I listened to one woman yesterday saying that solution is to bring back the birch, or corporal punishment and that the army is the right place to send the offenders.
Another woman was loath to condemn anyone. She would rather ask the rioters, assuming she could get close enough, why they were throwing bricks through windows and stealing goods. I am sure that very few of them would be able to explain their actions.
A liberal politician warned listeners to look below the surface. He spoke of young people being without hope. Even armed with qualifications there is no guarantee that there is a job out there for them. Lots of projects aimed at getting young people off the streets and out of gangs and into something positive or productive have been shelved because of cutbacks.
I would imagine that there isn’t one single cause for all the riots, but a mixture of all sorts of things. I have nothing but admiration for those young folk who manage to get through today’s minefield of setbacks unscathed. It wasn’t like that when I was growing up – I was lucky.
“Luck,” said the Spirit, “had nothing to do with it. You were not lucky but blessed.”
Luck is down to random chance and nothing more. I read a newspaper report about a girl who found a five leafed clover in the grandma’s backyard. She thinks she is for some special kind of luck. I have not been lucky but I have been blessed.
I have been blessed to know what I wanted to do with my life long before I met a career advisor. I never drifted aimlessly.
I have been blessed to be studying for a degree in the days of grants. I wasn’t faced with excessive fees and bank loans and a threat of repayments to haunt me for many years.
I have been blessed with family and friends that never allowed me to abdicate my responsibility to participate in the world. I was never allowed to claim that no one understood me.
I have been blessed to grow up at a time where there were no reality shows. There was no one to wave a promise of a music contract, or dancing on a Broadway stage or a number 1 Christmas single. There were no short cuts in my day.
I have been especially blessed by God’s involvement in my life. Eric Von Daniken tried his best to convince me that God was an alien from another planet, and I listened for a while. I don’t think I particularly gave my life to God, so much as He ambushed me with love and claimed lordship over me. God moved in and rearranged the furniture. If He moved out, I would be desolate.
I am blessed that I know myself to possess all the resources I need not merely to survive, but to flourish.

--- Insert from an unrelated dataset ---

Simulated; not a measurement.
{"step": "H2* → 2 H*", "covered_by": "Zn*, 16 in the cell, or 15.5 a nm²", "face": "Ir(111)", "about": "Part of a network of reactions for the thermal atomic layer deposition of Ir on itself. The slab was cut from the crystal at rev-vdW-DF2's lattice (a = 3.859 Å), and is 11.1 Å thick, with its lowest 67% of atoms held. In rev-vdW-DF2's tests of this slab with Cl, CO and an adatom, a finer k-mesh than the energies' moved an energy of adsorption by up to 0.02 eV (1.0%), a wider cell (where the site was the same) by 0.05 eV (2.3%), and more held layers by 0.06 eV (2.9%), where the percentages are of those energies' mean size.", "method": "Plane-wave PAW DFT in our DFT code. rev-vdW-DF2 made the structures and vibrations, from starts that learned potentials proposed, and r²SCAN+rVV10, optB88-vdW and RPBE are single points on those structures. optB88-vdW is close kin to rev-vdW-DF2, so their agreement shows little. RPBE has no dispersion, so it binds large fragments too weakly, to the slab and to each other. A star marks what is adsorbed. Energies are electronic, with no zero-point energy unless they say so. PET-MAD ran with D3 dispersion. The slab is Ir96, with its lowest 64 atoms held, in a cell of 1.03 nm² by 30 Å, with a dipole correction. Its k-mesh is 2×2 shifted for structures and 3×3 shifted for energies, which are extrapolated from a Gaussian smearing of 0.2 eV. Each energy had a search for lower electronic states. rev-vdW-DF2's also tested for a magnet, and the other methods have spin only where it found one. In a bond or a structure the slab's atoms are marked (s) and the layer's (l), and z is from the slab's highest atom under the layer alone. Atoms count as bonded within 1.22 times the sum of their covalent radii plus 0.1 Å, and hollows of different stacking aren't told apart. The layer serves as the surface. Its atoms stay near their places in the lowest arrangement found in which all touch the slab, and none of the slab's moves by over about 1.8 Å. Each energy is taken against that layer alone. Whatever the equation names is added to the whole layer. Whether such a layer would form, or last at a process's temperature, isn't tested here. Each reactant and product is at its lowest found, in a cell of its own with the whole layer. A lower form of H2* may lie behind a barrier.", "the_layer_alone_in_rev-vdW-DF2": {"copies_by_their_bonds": {"Zn to 3 Ir": 16}, "contacts_of_bonding_length_between_copies": {"Zn–Zn": 48}}, "search": "The learned potential PET-MAD began 18 scans and 40 guesses with the bonds half made, and refined the lowest. DFT tried 3 of its lowest paths, and a lower one may exist. Moves between sites are taken to be faster than the step.", "known_errors": ["Against 15 barriers of small molecules on Ru, Rh, Ir and NiAl, derived from measurements (three are those of functionals that match molecular beams, one of them RPBE), the mean absolute error was 0.41 eV (46% of the mean size) in rev-vdW-DF2, 0.50 (55%) in r²SCAN+rVV10, 0.35 (39%) in optB88-vdW and 0.16 (18%) in RPBE. On average rev-vdW-DF2 put the 7 from the gas 0.56 eV (77%) too low, the 5 splittings on the surface 0.29 eV (31%) too low and the 3 recombinations 0.28 eV (22%) too high. In rev-vdW-DF2, 29 differences between them of over 0.2 eV (0.87 on average) were 58% off, and 86% had the right sign. So rev-vdW-DF2 missed our pass mark (0.2 eV and 25%, with differences under 50% off and 85% right in sign). RPBE met it. Trends between faces are barely tested. No measured case had a halogen, a precursor or a large ligand, or was on Mo or a silicide.", "That check is of clean faces. Among spectators only two values were checked, water's binding among O on Ru and CO's barrier to burning among O on Rh (with 0.44 of a layer, against the measured 0.5), and the mean absolute error was 0.18 eV (20% of the mean size) in rev-vdW-DF2, 0.33 (37%) in r²SCAN+rVV10, 0.18 (21%) in optB88-vdW and 0.27 (30%) in RPBE. These are too few for a pass.", "A lower arrangement may exist. For 28 of 280 early fragments on covered faces, a saddle's descent lay over 0.07 eV below the search's state: for two large precursors by about 1 eV, or a third of their binding, and otherwise by up to 0.4 eV.", "Of 161 random states and tops on covered faces, a search twice as long from another seed found one lower by over 0.1 eV for 29 (18%), by 1.12 eV at most, and only a higher one for 25. It found one for 1 of the 2 that had none.", "In 14 random cases with no spin in the narrower cells, VASP's r²SCAN+rVV10 gave the saddles' heights over their two ends within 0.008 eV of this program's on average (1.0% of their mean size), and 0.04 eV at worst."], "outcome": "On the lowest proposed path DFT couldn't converge this step's saddle, so the barrier is only an estimate, which may be too high or too low. The top is no stationary point: DFT relaxed it with its reacting coordinates held where PET-MAD's path was highest. It did converge a saddle there, at +0.03 eV from this top, but another bond parted or formed below it, or the surface changed. So this top may be another change's. On clean faces, in 52 hard steps whose saddle did converge, such tops missed it by a mean 0.08 eV (9% of their mean barrier) in rev-vdW-DF2, from 0.6 eV too low to 0.2 too high. Those with no saddle may do worse.", "top_above_the_reactants_eV": {"covered": {"rev-vdW-DF2": 1.46, "r²SCAN+rVV10": 1.34, "optB88-vdW": 1.53, "RPBE": 1.74, "range": "0.40 eV, 26% of their mean size (0.19 eV without RPBE)"}, "clean": {"rev-vdW-DF2": 0.06, "r²SCAN+rVV10": 0.0, "optB88-vdW": 0.07, "RPBE": 0.16}}, "top_above_the_free_molecule_eV": {"covered": {"rev-vdW-DF2": 1.43, "r²SCAN+rVV10": 1.31, "optB88-vdW": 1.49, "RPBE": 1.74, "range": "0.43 eV, 29% of their mean size (0.18 eV without RPBE)", "signs": "agree"}, "clean": {"rev-vdW-DF2": 0.01, "r²SCAN+rVV10": -0.06, "optB88-vdW": 0.01, "RPBE": 0.18}}, "top_above_the_products_eV": {"covered": {"rev-vdW-DF2": 0.61, "r²SCAN+rVV10": 0.74, "optB88-vdW": 0.61, "RPBE": 0.66, "range": "0.13 eV, 20% of their mean size (0.13 eV without RPBE)"}, "clean": {"rev-vdW-DF2": 1.01, "r²SCAN+rVV10": 1.19, "optB88-vdW": 0.95, "RPBE": 0.93}}, "reaction_energy_eV": {"covered": {"rev-vdW-DF2": 0.85, "r²SCAN+rVV10": 0.59, "optB88-vdW": 0.93, "RPBE": 1.08, "range": "0.49 eV, 57% of their mean size (0.34 eV without RPBE)", "signs": "agree"}, "clean": {"rev-vdW-DF2": -0.96, "r²SCAN+rVV10": -1.18, "optB88-vdW": -0.88, "RPBE": -0.77}}, "rise_of_the_top_from_the_clean_face_eV": {"rev-vdW-DF2": 1.42, "r²SCAN+rVV10": 1.37, "optB88-vdW": 1.48, "RPBE": 1.55, "range": "0.18 eV, 12% of their mean size (0.11 eV without RPBE)", "signs": "agree"}, "rates": {"about": "By transition-state theory, at kT/h over the highest in free energy of the top and the two sides, with no tunnelling, diffusion or count of equivalent paths. Where two fragments meet, a constant is per site, and is to be multiplied by both coverages. The adsorbate's atoms vibrate harmonically on a rigid slab, with imaginary modes and those under 50 cm⁻¹ raised to that, which understates the entropy of what is loosely bound. They leave out the layer's own vibrations and the entropy of its arrangements.", "°C": [200, 300, 400], "forward": {"rev-vdW-DF2_zero_point_change_to_the_top_eV": -0.09, "rev-vdW-DF2_prefactor_over_the_top_at_300_°C_per_s": "1.6e+10", "log10_rate_constant_per_s": {"rev-vdW-DF2": [-4.3, -1.9, -0.1], "r²SCAN+rVV10": [-3.0, -0.8, 0.8], "optB88-vdW": [-5.1, -2.5, -0.7], "RPBE": [-7.2, -4.3, -2.2], "range": [4.2, 3.5, 3.0], "range_without_RPBE": [2.1, 1.7, 1.5]}}, "backward": {"rev-vdW-DF2_zero_point_change_to_the_top_eV": -0.02, "rev-vdW-DF2_prefactor_over_the_top_at_300_°C_per_s": "1.1e+13", "log10_rate_constant_per_s": {"rev-vdW-DF2": [6.8, 7.9, 8.7], "r²SCAN+rVV10": [5.4, 6.7, 7.7], "optB88-vdW": [6.8, 7.9, 8.7], "RPBE": [6.2, 7.4, 8.3], "range": [1.4, 1.2, 1.0], "range_without_RPBE": [1.4, 1.2, 1.0]}}, "from_the_gas": {"about": "Of an ideal gas that is trapped at every collision, and then either leaves or takes this step, on 15 sites a nm².", "collisions_per_site_and_s_at_10_Pa": [57000.0, 52000.0, 48000.0], "log10_chance_per_collision": {"rev-vdW-DF2": [-15.7, -13.1, -11.3], "r²SCAN+rVV10": [-14.4, -12.1, -10.4], "optB88-vdW": [-16.3, -13.7, -11.8], "RPBE": [-19.0, -15.9, -13.6], "range": [4.6, 3.8, 3.2], "range_without_RPBE": [1.9, 1.6, 1.4]}}}, "in_rev-vdW-DF2": {"apart": {"H2*": "no bond to the slab", "H*": "H to 3 Zn"}, "along_the_path": {"before": {"eV_against_the_top_on_the_structures_mesh": -1.4, "parting_H1–H2_Å": 0.75, "bonded": "no bond to the slab"}, "top": {"eV_against_the_top_on_the_structures_mesh": 0.0, "parting_H1–H2_Å": 1.11, "bonded": "H to 1 Zn (×2)"}, "after": {"eV_against_the_top_on_the_structures_mesh": -0.66, "parting_H1–H2_Å": 2.83, "bonded": "H to 2 Zn (×2)"}}, "at_the_top": {"bonds_to_the_slab_Å": {"H1–Zn(l)": [1.71], "H2–Zn(l)": [1.92]}, "bader_charge_e": -0.3, "bader_charges_e": {"H1": -0.14, "H2": -0.16}, "work_function_eV": {"the_layer_alone": 4.69, "with_it": 4.65}, "wavenumbers_cm-1": "1358i 270 293 571 880 1250", "structure_Å": "H1 0.00 0.00 3.59; H2 -0.06 1.09 3.40; Zn(l) -0.03 -1.00 2.20; Zn(l) -1.44 1.64 2.18"}}, "notes": ["On the clean face, the saddle's mode hardly changes the reacting H–H distance, so it's mainly another motion, such as a turn, a slide or an approach to the slab.", "The two faces' tops are bound in unlike ways, so their difference includes a change of path."], "doubts": ["Some of these results are doubtful; see the notes after them."], "notes_on_the_results": {"doubts": ["The clean face's top has a second imaginary mode, of 129i cm⁻¹, so a lower structure may lie near."]}, "run_times": ["a search for a fragment's layers with the learned potential PET-MAD (118 atoms): 1,803 s on 16 vCPUs (AMD EPYC).", "anneals by molecular dynamics, and relaxations with a learned potential, and not DFT (112 atoms): 116 s on one shared H100.", "relaxations with a learned potential, and not DFT (112 atoms): 1 s on one shared H100.", "rev-vdW-DF2 relaxation of a slab in our DFT code, 2 runs (112 atoms): 71 to 82 s each on 16 vCPUs (AMD EPYC).", "rev-vdW-DF2 single point on a slab in our DFT code, with a search for lower electronic states, 4 runs (112 to 114 atoms): 49 to 1,064 s each on 16 vCPUs (AMD EPYC, Intel Xeon).", "a search for a fragment's poses with the learned potential PET-MAD (114 atoms): 167 s on 16 vCPUs (AMD EPYC).", "a search for a step's saddles with the learned potential PET-MAD (114 atoms): 1,508 s on 16 vCPUs (AMD EPYC).", "rev-vdW-DF2 search for a saddle and its ends in our DFT code, with the learned potential PET-MAD choosing the steps (114 atoms): 13,419 s on 16 vCPUs (Intel Xeon).", "r²SCAN+rVV10 single point on a slab in our DFT code, with a search for lower electronic states, 2 runs (112 to 114 atoms): 345 to 585 s each on 16 vCPUs (AMD EPYC, Intel Xeon).", "optB88-vdW single point on a slab in our DFT code, with a search for lower electronic states, 2 runs (112 to 114 atoms): 143 to 199 s each on 16 vCPUs (Intel Xeon).", "RPBE single point on a slab in our DFT code, with a search for lower electronic states, 2 runs (112 to 114 atoms): 77 to 103 s each on 16 vCPUs (AMD EPYC).", "rev-vdW-DF2 force constants of an adsorbate by finite differences in our DFT code (114 atoms): 427 s on 16 vCPUs (AMD EPYC)."]}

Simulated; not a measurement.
{"material": "amorphous SiO₂/largely crystalline HfO₂ with an oxide layer of Li, at 3.6×10¹⁴ cations/cm²", "family": "thinner and thicker dipole layers between amorphous silica and largely crystalline hafnia", "design": {"dopant": "Li", "codopant": null, "share": 50, "cations": 4}, "added_cations_1e14_per_cm2": {"Li": 3.63}, "method": "Learned potentials made this structure. NEP89 quenched the two films, and PET-MAD relaxed them, and then, with every mass set to 25 u, melted the middle of the stack at 5000 K, held it at 3200 K for 4.5 ps, cooled it to 1400 K in 9 ps and then to 100 K, and relaxed it. r²SCAN at 500 eV (PAW, Γ point, dipole correction) then relaxed it for up to 12 steps, towards 0.12 eV/Å. Atoms tagged 0 stayed where the potentials put them, and those tagged 2 moved as one body. The undoped stacks' and crystalline oxides' values were calculated beforehand in the DFT code, with the same PAW files. A threshold shift is the vacuum step of a blank, which is the same stack with a layer of HfO₂, less this stack's. The blank's layer has as many cations as this one. What HSE06 adds to the blank is taken from a blank with eight. No cell was tested for whether bonds still join the silica to the hafnia.", "check_against_measurements": "At this dose the method failed its check. With La, Al and Y, mean shifts from the blank were 0.165 V off, where predicting no shift gives 0.166, though the three came out in the measured order. From the stack with no layer, which wasn't the check's zero, they were 0.05 V off. The measured values were interpolated or scaled from other doses, and the other elements and quantities are unchecked at this one. No measured shift was compared for Li.", "limits": "There is no silicon channel, gate metal or fixed charge, and the layer was put at the interface by hand. The potentials have no explicit long-range electrostatics. PET-MAD's energies favour large dipoles more than r²SCAN's do, so it probably exaggerates differences between layers. The slab's free faces can set its gap. The melt's height is fixed by an assumed volume for each oxide, which the added thickness mostly repeats.", "note": "This is one small glass. Its step scatters from glass to glass by 0.6 to 1.2 V, depending on the layer, so only the mean of many is a prediction. A state's shares are as the DFT code divides it among the atoms, and another division would give other shares.", "zero_of_the_shifts": "The blank only adds HfO₂ to HfO₂, which should shift nothing, yet its vacuum step lies 0.21 ± 0.05 V from that of the stack with no layer, for an unknown cause. So the zero of these shifts is unsure by about that much, and those from the blank were mostly more negative than the measured ones.", "threshold_shift_of_all_cells_V": {"mean": -0.721, "standard_error": 0.085, "cells": 127, "mean_from_the_stack_with_no_layer": -0.509}, "r2SCAN": {"vacuum_step_hafnia_less_silica_eV": -1.096, "slab_gap_eV": 3.99, "highest_filled_state_shares": {"O": 0.92, "Si": 0.05, "Hf": 0.0, "Li": 0.02}, "lowest_empty_state_shares": {"O": 0.42, "Si": 0.0, "Hf": 0.58, "Li": 0.0}, "threshold_shift_V": -0.176, "largest_force_left_eV_per_angstrom": 0.103, "dopants": {"Li": {"effective_coordination_number": 3.0, "oxygen_bond_angstrom": 1.937, "share_of_its_oxygens_on_Si": 0.75, "share_of_its_oxygens_on_Hf": 0.58}}, "Si_O_Si_bridges": 42, "oxygens_on_one_Si": 12, "O_O_bonds": 0}, "structure_from_the_learned_potentials": {"cell_angstrom": [10.5, 10.5, 27.0], "elements": "O Si O O O Si Si Si Si O O Si O O O O Si O O O O O O Si O Si O O O O O Si O O O O Si O O Si O O Si O Si Si O O O Si Si Si Si O Si Si O Si O O O Si Si O O O O O O O O O O Hf O O O Hf Hf Hf O O O Hf O O O O Hf Hf Hf Hf O Hf Hf O O O O O Hf Hf O O O Hf Hf Hf O O O O O O O Hf O O O O O O O Hf O O Hf Hf Hf O O Hf O O O O Hf O O O O O O Hf O Li Li Li O Li", "tags": "100111011111110000011000110101110111101010111000010100011101000001110001222211122121211111112122112221212221222211121112211212122111221122112212111111", "positions_angstrom": [[2.029, 9.815, 12.153], [4.524, 10.298, 5.873], [1.972, 4.996, 6.419], [3.321, 10.491, 9.841], [2.223, 4.994, 10.797], [3.736, 2.343, 12.837], [3.104, 3.962, 6.99], [9.949, 4.808, 13.767], [5.694, 7.367, 10.097], [9.445, 6.375, 10.323], [9.011, 6.062, 13.385], [0.685, 8.84, 12.038], [3.882, 1.367, 14.099], [7.185, 4.366, 10.956], [4.598, 0.019, 7.511], [3.506, 0.895, 5.21], [0.924, 6.164, 6.885], [7.426, 4.479, 6.267], [9.435, 8.549, 8.583], [9.054, 3.479, 13.833], [9.534, 1.909, 11.822], [1.912, 10.171, 6.815], [0.801, 6.593, 8.454], [9.848, 1.529, 6.218], [0.52, 8.034, 13.402], [5.841, 4.424, 14.998], [3.828, 8.836, 5.649], [10.334, 1.218, 14.327], [4.62, 3.964, 6.323], [3.065, 3.762, 13.129], [4.655, 4.311, 10.899], [10.296, 7.421, 9.483], [3.237, 8.404, 8.168], [5.388, 2.507, 12.435], [6.948, 5.147, 15.964], [4.36, 4.695, 15.596], [2.276, 0.425, 10.961], [7.57, 10.186, 7.467], [0.838, 0.764, 10.291], [2.565, 8.672, 6.694], [9.872, 9.813, 11.917], [9.697, 3.078, 6.624], [9.185, 1.913, 13.421], [6.293, 7.369, 11.617], [5.867, 4.016, 11.918], [2.15, 1.126, 6.093], [9.974, 0.565, 7.531], [9.91, 5.659, 6.501], [6.497, 2.114, 6.854], [3.616, 5.126, 9.946], [7.138, 0.727, 6.283], [9.845, 0.602, 10.938], [8.919, 4.444, 6.972], [8.658, 4.427, 8.591], [4.135, 9.626, 8.796], [7.271, 4.915, 9.364], [5.41, 8.867, 9.518], [2.214, 5.016, 12.483], [6.092, 4.233, 8.469], [0.809, 8.147, 10.57], [2.488, 2.455, 6.989], [8.942, 10.105, 8.349], [6.124, 3.7, 6.925], [1.508, 7.546, 6.211], [8.492, 1.073, 5.438], [4.269, 6.598, 9.929], [8.752, 0.353, 9.779], [6.855, 6.493, 9.317], [3.309, 4.565, 8.455], [6.03, 0.002, 5.338], [0.724, 1.404, 5.361], [2.899, 1.737, 11.616], [3.509, 2.848, 19.972], [5.259, 3.965, 20.253], [0.012, 5.375, 19.771], [5.252, 5.336, 21.722], [3.06, 6.821, 16.59], [6.967, 10.034, 17.482], [7.053, 6.095, 17.727], [7.012, 1.382, 21.363], [7.01, 0.125, 19.781], [6.232, 10.002, 15.605], [1.758, 0.086, 21.735], [5.944, 0.897, 14.235], [7.007, 8.099, 19.964], [5.091, 9.343, 18.152], [1.864, 9.21, 18.185], [0.611, 4.598, 12.637], [4.722, 8.037, 16.525], [3.28, 0.18, 17.606], [10.411, 4.743, 17.238], [10.314, 1.107, 16.281], [3.498, 5.376, 19.771], [6.815, 2.718, 17.311], [8.763, 3.964, 20.256], [8.756, 5.339, 21.723], [8.229, 1.194, 17.037], [5.426, 4.015, 18.116], [8.765, 0.086, 21.733], [5.26, 0.087, 21.736], [5.257, 9.217, 20.263], [3.65, 5.178, 17.5], [3.506, 0.124, 19.779], [1.685, 1.121, 16.977], [0.012, 2.849, 19.974], [3.503, 6.627, 21.357], [1.76, 3.966, 20.26], [0.028, 8.506, 17.686], [0.011, 0.126, 19.775], [0.006, 8.1, 19.967], [5.263, 2.529, 21.782], [1.752, 7.779, 21.786], [8.506, 4.305, 18.068], [8.096, 8.37, 14.164], [3.526, 9.615, 16.002], [3.511, 1.38, 21.363], [5.115, 7.376, 14.696], [9.772, 6.791, 17.028], [6.216, 2.834, 15.336], [1.762, 2.529, 21.79], [5.257, 7.776, 21.785], [6.033, 4.757, 13.38], [10.336, 9.303, 15.934], [7.004, 6.629, 21.352], [10.201, 3.015, 16.459], [7.002, 5.375, 19.767], [6.296, 8.254, 13.425], [8.758, 9.217, 20.259], [0.012, 1.378, 21.363], [6.969, 7.929, 16.986], [2.712, 6.349, 13.083], [9.703, 7.508, 14.746], [7.014, 2.85, 19.969], [8.753, 7.779, 21.784], [5.142, 6.526, 17.939], [1.778, 4.417, 17.979], [1.755, 9.217, 20.26], [3.505, 8.1, 19.972], [5.545, 1.271, 17.577], [7.781, 1.199, 13.646], [1.756, 5.337, 21.733], [8.761, 2.53, 21.79], [8.808, 9.305, 18.207], [0.005, 6.631, 21.356], [0.057, 5.364, 15.189], [3.489, 6.269, 14.669], [8.214, 6.361, 11.691], [0.18, 4.954, 10.638], [5.524, 9.952, 12.963], [2.975, 10.142, 14.223]]}, "structure_after_r2SCAN": {"cell_angstrom": [10.5, 10.5, 27.0], "elements": "O Si O O O Si Si Si Si O O Si O O O O Si O O O O O O Si O Si O O O O O Si O O O O Si O O Si O O Si O Si Si O O O Si Si Si Si O Si Si O Si O O O Si Si O O O O O O O O O O Hf O O O Hf Hf Hf O O O Hf O O O O Hf Hf Hf Hf O Hf Hf O O O O O Hf Hf O O O Hf Hf Hf O O O O O O O Hf O O O O O O O Hf O O Hf Hf Hf O O Hf O O O O Hf O O O O O O Hf O Li Li Li O Li", "tags": "100111011111110000011000110101110111101010111000010100011101000001110001222211122121211111112122112221212221222211121112211212122111221122112212111111", "positions_angstrom": [[2.016, 9.96, 12.097], [4.524, 10.298, 5.873], [1.972, 4.996, 6.419], [3.331, 10.518, 9.826], [2.146, 5.126, 10.688], [3.607, 2.552, 12.727], [3.104, 3.962, 6.99], [9.837, 5.089, 13.64], [5.695, 7.412, 10.02], [9.42, 6.403, 10.286], [8.873, 6.331, 13.292], [0.681, 8.964, 12.001], [3.747, 1.578, 13.988], [7.154, 4.446, 10.92], [4.598, 0.019, 7.511], [3.506, 0.895, 5.21], [0.924, 6.164, 6.885], [7.426, 4.479, 6.267], [9.435, 8.549, 8.583], [8.955, 3.748, 13.633], [9.524, 2.08, 11.671], [1.912, 10.171, 6.815], [0.801, 6.593, 8.454], [9.848, 1.529, 6.218], [0.497, 8.201, 13.384], [5.718, 4.7, 14.853], [3.828, 8.836, 5.649], [10.215, 1.501, 14.196], [4.62, 3.964, 6.323], [2.91, 3.954, 13.02], [4.6, 4.434, 10.836], [10.302, 7.442, 9.48], [3.237, 8.404, 8.168], [5.275, 2.696, 12.38], [6.83, 5.437, 15.793], [4.236, 4.998, 15.416], [2.262, 0.545, 10.881], [7.57, 10.186, 7.467], [0.827, 0.847, 10.187], [2.565, 8.672, 6.694], [9.892, 9.966, 11.88], [9.697, 3.078, 6.624], [9.09, 2.177, 13.252], [6.284, 7.477, 11.532], [5.81, 4.174, 11.846], [2.15, 1.126, 6.093], [9.974, 0.565, 7.531], [9.91, 5.659, 6.501], [6.497, 2.114, 6.854], [3.563, 5.232, 9.891], [7.138, 0.727, 6.283], [9.842, 0.72, 10.866], [8.919, 4.444, 6.972], [8.658, 4.427, 8.591], [4.135, 9.626, 8.796], [7.268, 4.949, 9.331], [5.446, 8.914, 9.459], [2.117, 5.237, 12.358], [6.092, 4.233, 8.469], [0.784, 8.208, 10.563], [2.488, 2.455, 6.989], [8.942, 10.105, 8.349], [6.124, 3.7, 6.925], [1.508, 7.546, 6.211], [8.492, 1.073, 5.438], [4.254, 6.685, 9.847], [8.725, 0.385, 9.754], [6.845, 6.525, 9.244], [3.309, 4.565, 8.455], [6.03, 0.002, 5.338], [0.724, 1.404, 5.361], [2.843, 1.909, 11.475], [3.373, 3.231, 19.767], [5.123, 4.348, 20.048], [-0.123, 5.758, 19.566], [5.117, 5.719, 21.517], [2.94, 7.146, 16.385], [6.843, 10.348, 17.28], [6.971, 6.43, 17.524], [6.876, 1.765, 21.158], [6.874, 0.508, 19.576], [6.106, 10.263, 15.416], [1.622, 0.468, 21.53], [5.832, 1.163, 14.053], [6.871, 8.482, 19.759], [4.967, 9.662, 17.953], [1.719, 9.544, 17.985], [0.508, 4.882, 12.523], [4.616, 8.357, 16.32], [3.161, 0.506, 17.391], [10.288, 5.036, 17.069], [10.182, 1.396, 16.143], [3.362, 5.759, 19.567], [6.669, 3.028, 17.158], [8.627, 4.346, 20.051], [8.62, 5.721, 21.518], [8.082, 1.516, 16.854], [5.269, 4.327, 17.925], [8.629, 0.469, 21.528], [5.124, 0.469, 21.531], [5.121, 9.599, 20.058], [3.53, 5.516, 17.304], [3.37, 0.507, 19.574], [1.565, 1.449, 16.788], [-0.124, 3.232, 19.769], [3.367, 7.01, 21.152], [1.624, 4.349, 20.055], [-0.1, 8.793, 17.512], [-0.125, 0.509, 19.57], [-0.13, 8.483, 19.762], [5.127, 2.912, 21.578], [1.616, 8.162, 21.582], [8.375, 4.639, 17.887], [8.013, 8.709, 13.949], [3.394, 9.908, 15.814], [3.375, 1.762, 21.158], [5.027, 7.662, 14.508], [9.576, 7.091, 16.857], [6.074, 3.111, 15.18], [1.626, 2.911, 21.585], [5.122, 8.159, 21.58], [5.934, 4.994, 13.246], [10.204, 9.59, 15.768], [6.869, 7.012, 21.147], [10.068, 3.302, 16.323], [6.866, 5.758, 19.562], [6.211, 8.532, 13.244], [8.622, 9.6, 20.054], [-0.124, 1.76, 21.158], [6.88, 8.257, 16.784], [2.676, 6.581, 12.872], [9.545, 7.8, 14.634], [6.878, 3.233, 19.764], [8.617, 8.162, 21.579], [5.052, 6.835, 17.706], [1.655, 4.755, 17.803], [1.62, 9.6, 20.055], [3.369, 8.482, 19.768], [5.396, 1.576, 17.37], [7.664, 1.5, 13.446], [1.62, 5.72, 21.528], [8.625, 2.912, 21.585], [8.706, 9.659, 18.003], [-0.13, 7.014, 21.152], [-0.042, 5.623, 15.057], [3.398, 6.575, 14.488], [8.132, 6.543, 11.595], [0.084, 4.934, 10.55], [5.45, 10.225, 12.755], [2.831, 10.365, 14.052]]}, "run_times": ["melt and quench of 2 cells with the learned potential PET-MAD, 64 runs (150 atoms): 2,123 to 4,184 s each on 4 vCPUs (AMD EPYC, Intel Xeon).", "r²SCAN relaxation, 127 runs (150 atoms): 63 to 584 s each on 16 vCPUs (AMD EPYC, Intel Xeon).", "HSE06 single point, 4 runs (150 atoms): 293 to 664 s each on 16 vCPUs (AMD EPYC)."]}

Because I know that in all things
God works His good for me
Because He called me for his own
His Son in me to see
Because He stands beside me now
My enemies can’t win
Because I’m cleared of charges by
The One who bore my sin
Because Christ intercedes for me
And stands at God’s right hand
Because no hardship, famine, sword
‘Tween Christ and I can stand
Because I might face death each day
To life I have been raised
Because I know that I am loved
I’ll triumph all my days
(Inspired by Romans 8:28-37)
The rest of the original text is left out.